Wave overtopping on a low-crested seawall under extreme waves

Abstract

Extreme waves in global nearshore regions, frequently accompanied by wave setup, can transform seawalls into low-crested structures. Such events pose threats to coastal infrastructure due to enhanced overtopping and intense hydrodynamic loads imposed on seawalls and related coastal defenses. This study investigates the wave overtopping dynamics on a low-crested seawall under extreme wave conditions through controlled wave flume experiments that have comprehensively measured wave elevations, free-surface profiles, overtopping volumes, and impact pressures.

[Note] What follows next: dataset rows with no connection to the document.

Simulation summary

IrCuO4 (I41md, no. 109), neutral O vacancy (VO) (next to 1 Cu and 2 Ir), 24-atom cell; r2SCAN; near-Fermi-level density of states (DOS, window half-width ≈ 0.4 eV): 0.592 states/eV per atom
Zr4Bi3 (I-43d, no. 220), Sb replacing Bi (SbBi), 1 in 12; PBEsol; near-Fermi-level density of states (DOS, window half-width ≈ 0.4 eV): 0.771 states/eV per atom
CoAg2Al2 (Fmmm, no. 69); LDA; near-Fermi-level density of states (DOS, window half-width ≈ 0.4 eV): 0.831 states/eV per atom; spin polarization near E_F: -55.67 %; largest local spin magnetic moment μ_spin: 1.609 Bohr magnetons
AuCu3 (P63/mmc, no. 194); optB88-vdW; near-Fermi-level density of states (DOS, window half-width ≈ 0.4 eV): 0.318 states/eV per atom
Cs2HgF5 (P4/mmm, no. 123), neutral F vacancy (VF) (6-fold site), 32-atom cell; HSE12s; near-Fermi-level density of states (DOS, window half-width ≈ 0.4 eV): 0.360 states/eV per atom
Sc4Ru7Ge6 (Im-3m); PBEsol; near-Fermi-level density of states (DOS, window half-width ≈ 0.4 eV): 0.742 states/eV per atom
Ta3MoAsP3 (Amm2), V substituting for Mo, 25% V; PBEsol; near-Fermi-level density of states (DOS, window half-width ≈ 0.4 eV): 0.310 states/eV per atom
Ta2Si (ditantalum silicide) (Pnma, no. 62), Co replacing Ta (CoTa) (10-fold site), 1 in 16; PBEsol+SOC; near-Fermi-level density of states (DOS, window half-width ≈ 0.4 eV): 0.486 states/eV per atom; net μ_spin per cell: 1.207 Bohr magnetons; largest local spin magnetic moment μ_spin: 0.877 Bohr magnetons; maximum absolute m_orb over all atomic sites: 0.079 Bohr magnetons
Hf2PdNiSi4 (Pm, no. 6), Sb replacing Si (SbSi) (site 4 of 4), 1 in 16; r2SCAN; near-Fermi-level density of states (DOS, window half-width ≈ 0.4 eV): 0.448 states/eV per atom
Sc2Zr2BiAs (I4mm, no. 107), P replacing Bi (PBi), 1 in 5; r2SCAN; near-Fermi-level density of states (DOS, window half-width ≈ 0.4 eV): 0.811 states/eV per atom
W7Co6 (R-3m, no. 166); vdW-DF3-opt1; near-Fermi-level density of states (DOS, window half-width ≈ 0.4 eV): 0.900 states/eV per atom
D022 niobium trialuminide, Ag replacing Al (AgAl) (site 1 of 2), 1 in 27; r²SCAN+SOC; near-Fermi-level density of states (DOS, window half-width ≈ 0.4 eV): 0.258 states/eV per atom
NbMnRu2 (C2/m, no. 12); PBEsol; near-Fermi-level density of states (DOS, window half-width ≈ 0.4 eV): 0.664 states/eV per atom; spin polarization near E_F: 24.16 %; largest local spin magnetic moment μ_spin: 3.279 Bohr magnetons
TiIr2In (I4/mmm, no. 139), Hf replacing Ti (HfTi), 20% Hf; PBEsol; near-Fermi-level density of states (DOS, window half-width ≈ 0.4 eV): 0.306 states/eV per atom
Fe2Co3Pt4 (C2/m); r2SCAN; near-Fermi-level density of states (DOS, window half-width ≈ 0.4 eV): 0.562 states/eV per atom; spin polarization near E_F: -52.70 %; Voigt–Reuss–Hill shear modulus: 84.18 GPa; aggregate Young's modulus Y (VRH): 223.3 GPa; largest local spin magnetic moment μ_spin: 3.327 Bohr magnetons; Poisson's ratio (Voigt–Reuss–Hill average): 0.326
La2AgCu4Ge3 (P-4m2), neutral La vacancy, 30-atom cell; HSEsol; near-Fermi-level density of states (DOS, window half-width ≈ 0.4 eV): 0.306 states/eV per atom
TiIrGe (P-6m2, no. 187); r2SCAN; near-Fermi-level density of states (DOS, window half-width ≈ 0.4 eV): 0.630 states/eV per atom; Voigt–Reuss–Hill shear modulus: 84.95 GPa; aggregate Young's modulus Y (VRH): 224.4 GPa; elastic stiffness constant C11: 387.6 GPa; elastic stiffness constant C12: 232.8 GPa; elastic stiffness constant C13: 79.11 GPa
NbW3Se4Te4 (P3m1, no. 156); optB88-vdW (remark: doubtful); near-Fermi-level density of states (DOS, window half-width ≈ 0.4 eV): 0.270 states/eV per atom
δ1-molybdenum mononitride, Sb replacing Mo (SbMo), 5.56% Sb; r²SCAN+SOC; near-Fermi-level density of states (DOS, window half-width ≈ 0.4 eV): 0.524 states/eV per atom
Sr2CaCr3Ni3P6 (F222, no. 22); WC; near-Fermi-level density of states (DOS, window half-width ≈ 0.4 eV): 0.648 states/eV per atom
Sc4BiSb2 (I-42d, no. 122); LDA; near-Fermi-level density of states (DOS, window half-width ≈ 0.4 eV): 0.981 states/eV per atom
AuAgCu2 (P4/mmm), neutral Au vacancy, 32-atom cell; vdW-DF-cx; near-Fermi-level density of states (DOS, window half-width ≈ 0.4 eV): 0.282 states/eV per atom
BaIrPtGa2 (P4/nmm, no. 129), neutral Pt-on-Ir antisite (PtIr), 30-atom cell; LDA; near-Fermi-level density of states (DOS, window half-width ≈ 0.4 eV): 0.445 states/eV per atom
HfTi3Cu2 (P4mm); optB88-vdW; near-Fermi-level density of states (DOS, window half-width ≈ 0.4 eV): 0.818 states/eV per atom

The temporal and spatial characteristics of wave overtopping and their dependence on water depth and wave parameters are examined. The results demonstrate a positive correlation between overtopping volume and wave amplitude, with localized impact pressures also intensifying as wave amplitude increases. Conversely, as wave peak frequency increases and seawall crest elevation rises, waves, especially those of larger amplitudes, tend to break earlier on the seaward slope. This earlier breaking dissipates a significant portion of wave energy, thereby reducing overtopping volumes and the impact pressures on the seawall. Furthermore, this study reveals that as the focusing position of the extreme wave group shifts landward, there is a notable reduction in the group's cumulative energy. This energy attenuation results in diminished overtopping volumes and lower impact loads. These findings elucidate the complex interplay between wave parameters, seawall height, and the dynamics of wave overtopping under extreme wave conditions as well as provide a theoretical framework for optimizing the design and resilience of seawalls to mitigate the adverse impacts of extreme wave events on coastal infrastructure.